Alcohol is very very very… very hard to give up.
People come to 5EW because they want to get healthy. But what does that really mean?
Most people can give up ice cream and pancakes and nacho hats, but alcohol is a different story. Alcohol has the deepest fangs. It’s the one that gets you around the neck, in the dark. In Arabic, the word ‘Al-khul’, aptly translates to ‘Body Eating Spirit’, while nacho hat translates to the more cheery ‘Let’s Party Forever’.
But drinking is fun. More fun than being good. And this is the conundrum.
There’s a Greek god, Dionysus, the androgynous deity of wine and ecstasy. The Greeks believed Dionysus to be an integral part of the human spirit and if left unexercised a person would get antsy and possibly self-destructive.
There are parts of ourselves that need to get wild every now and then. Not only is this healthy, it’s integral. I think people typically fuse this idea of drinking and this other idea of getting wild, and then the only time they allow themselves wild abandon is when they’re drunk and can blame it on the alcohol or ‘Body Eating Spirit’.
Maybe we just need other ways to be silly.
Last year I didn’t have a drop of alcohol. In the years previous I had many drops. Years ago I remember reading an article by a woman who’d done something similar. The article was about all the ways her life had improved. They were immeasurable. She’d obviously been released of the ‘Body Eating Spirit’.

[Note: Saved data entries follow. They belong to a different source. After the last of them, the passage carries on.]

crystal; space group; system; method; remark; result
orthorhombic Ba₃Mg₄Si₄; Immm; -; ML-r2SCAN; -; rigidity modulus 35.6 GPa
trigonal Sr₄Ta₂O₉; P3̄c1; -; ML-r2SCAN; -; ε_inf 3.53
hexagonal La₃WO₆(AlO₃); P6₃; for T = 300 K; ML-r2SCAN; -; lattice thermal conductivity without isotope scattering 2.00 W/mK
orthorhombic YGaO₃; Pnma; interstitial H atom; an ML model of the study of a defect (r²SCAN, against HSE06's band edges); further charges may be stable; energy of formation of the defect with the Fermi energy at the gap centre, in the growth limit that favours it 1.26 eV
cubic MgRh₂Pb (111) surface; Fm3̄m; -; ML-r2SCAN; -; E_vac − EF 3.74 eV
glassy (TiO₂)₀.₇₈₈(Nb₂O₅)₀.₁₃₃(Bi₂O₃)₀.₀₇₉; -; -; ML-r²SCAN with HSE06's shift; "a learned potential made the glass; this method failed a lab check"; estimated E_Tauc 3.88 eV
orthorhombic Y₄Ga₂S₉; Cmc2₁; -; ML-r²SCAN+rVV10; -; rigidity modulus 32.5 GPa
hexagonal Y₃Mg₃RhPtAg; P6̄; -; ML-r2SCAN; -; compression modulus 76 GPa
orthorhombic La₆SiP₄; Cmcm; -; ML-r²SCAN+rVV10; -; plasma frequency 1.90 eV
U3Zr2C5; R-3m; -; ML-PBEsol; -; formation energy per atom -0.45 eV per atom
cubic ScAs(100) grown on tetragonal MoO₂(101); -; -; ML-r²SCAN+rVV10; this method failed a lab check; work of separation 1.58 J/m2
amorphous B57H29Si14 at 1.976 g/cm³; -; -; ML-r2SCAN; a learned potential made the glass; static dielectric constant ε0 11.7
orthorhombic Ca₂ScO₃; Immm; -; ML-r2SCAN; without LO-TO splitting; ω_max(Γ) 479 cm^-1
Al2Br3H3; Cmc21; -; ML-r2SCAN; -; ε_inf 3.34
Pb(001) on BaO-ended BaZrO3(001) (cubic perovskite structure); -; -; ML-r²SCAN+rVV10; this method failed a lab check; work of separation 0.44 J/m2
tetragonal Rb₄Tb₃Nb₂Tl₃Ag₂Te₁₄; P4̄2m; Te monovacancy; an ML model of the study of a defect (r²SCAN+rVV10, against HSE06's band edges); further charges may be stable; energy of formation of the defect with the Fermi energy at the gap centre, in the growth limit that favours it 2.48 eV
tetragonal Sr₂SnO₄; P4₂/ncm; -; ML-r2SCAN; -; average lattice thermal conductivity κL at 300 K without isotope scattering (Boltzmann transport equation, r2SCAN) 2.39 W/mK
rhombohedral Bi₂Se₃(0001) grown on bcc Cr(110), fit 4; -; -; ML-r²SCAN+rVV10; this method failed a lab check; work of separation 2.30 J/m2
orthorhombic Nb₃N₅; Cmcm; P substituting for N; ML-HSE06; further charges may be stable; (0/+1) CTL above the VBM 1.11 eV
hexagonal MnRu₃; P6₃/mmc; -; ML-PBEsol; -; room-temperature resistivity 26.6 μΩ·cm
glassy Y₀.₇₆Si₀.₂₄O₀.₇₆N₀.₅₇₃; -; -; ML-r²SCAN+rVV10; a learned potential made the glass; E-modulus 115 GPa
NaSbO3/PbHfO3 on YLuO3(001); -; -; an ML model of a dielectric-dependent hybrid + spin-orbit coupling; this method failed a lab check; conduction band lineup (PbHfO₃ measured from NaSbO₃) 1.90 eV
monoclinic Cu₂B₂TeS₃; C2; -; ML-r²SCAN+D4; -; formation energy per atom -0.26 eV per atom
trigonal CsCuTcBr₆; P312; -; ML-r²SCAN+rVV10; -; formation energy per atom -0.83 eV per atom
monoclinic La₃AsTe₃ (101̄) surface; Cm; -; ML-r2SCAN; -; ionization potential 4.85 eV
ScZn₁₂ on Ga₂AsP(001); -; -; ML-r²SCAN with HSE06 band edges; this method failed a lab check; Schottky barrier Φn 0.86 eV
tetragonal Mo₂B(001)/tetragonal La₂O₂Te(102) contact; -; -; ML-r²SCAN+rVV10 with HSE06 band edges; this method failed a lab check; Schottky barrier Φn 1.01 eV
Ba2GeTe3; C2/c; -; ML-HSE06; -; estimated band gap 2.29 eV
trigonal Nd₂O₂Se(011̄1) grown on fcc Cu(100), fit 3; -; -; ML-r²SCAN+rVV10; this method failed a lab check; work of separation 1.23 J/m2
HfO₂ with a Cd₃Pb metal gate; -; -; ML-r2SCAN; "a learned potential made the glass; this method failed a lab check"; Φm,eff 3.94 eV
Im-3m Fe(111) on Im-3m Fe(110); -; -; ML-r²SCAN+rVV10; this method failed a lab check; work of separation 4.50 J/m2
rhombohedral RaSrO₂ (101̄4) surface; R3̄m; -; an ML model of the study of adsorption in HSE06+D4 (starting from r²SCAN's structures); -; fluorine adsorption energy E_ads at the HSE06-D4 level 0.41 eV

I think this article was on my mind when I entered my year of abstinence, though there was no clear beginning or end. One day I just sort of realised I hadn’t had a drink in a week, then a month, then longer, and eventually it became a conscious decision—I was a ‘non-drinker’. I became an evangelist and people grew tired of my proselytising.
The problem was, I learned later, that I didn’t adequately replace my designated wild time with anything of equivalent wildness. I just stopped drinking and started reading more books, watching more TV and seeing less people.
This article could be a response to this woman’s article I read years ago, though I forget her name and where I read it, because it’s possible I was drunk.
Injunction 1: This holiday season you must replace your alcohol consumption, not just drop it entirely from your life. If you don’t, there’ll be a hole inside you that will grow and grow and one day you’ll look in the mirror and only see a hole where your personality used to be. Don’t be a hero and announce something about ‘cold turkey’ even though no one knows what that means.
Injunction 2: Replace your alcohol consumption with something appropriately wild. Sure some people like the ‘taste’ (these are the same people who say, ‘cold turkey’), but remember the main reason you started drinking and kept it up all these years: to be free of your inhibitions, to tell people you love them even though you’re not that type of guy, and to generally exercise something wild in yourself under the pretence of, ‘Forgive me, I’ve had a few drinks.’ Skip the drink and go straight to the wild.
But what is wild enough?
Here are some ideas:
*Dance naked on a formica table.
*Tell your parents you love them.
*Admit how scared you are of being sober.
There are so many reasons not to put alcohol in your body, and you could Google frontal lobe impairment and erectile dysfunction and what Dan Murphy does with 20% of your salary until the cold turkeys come home, but you already know all that—and you’re still sleeping.
So try something new this festive break. I’m calling it Wild and Sober. Good luck!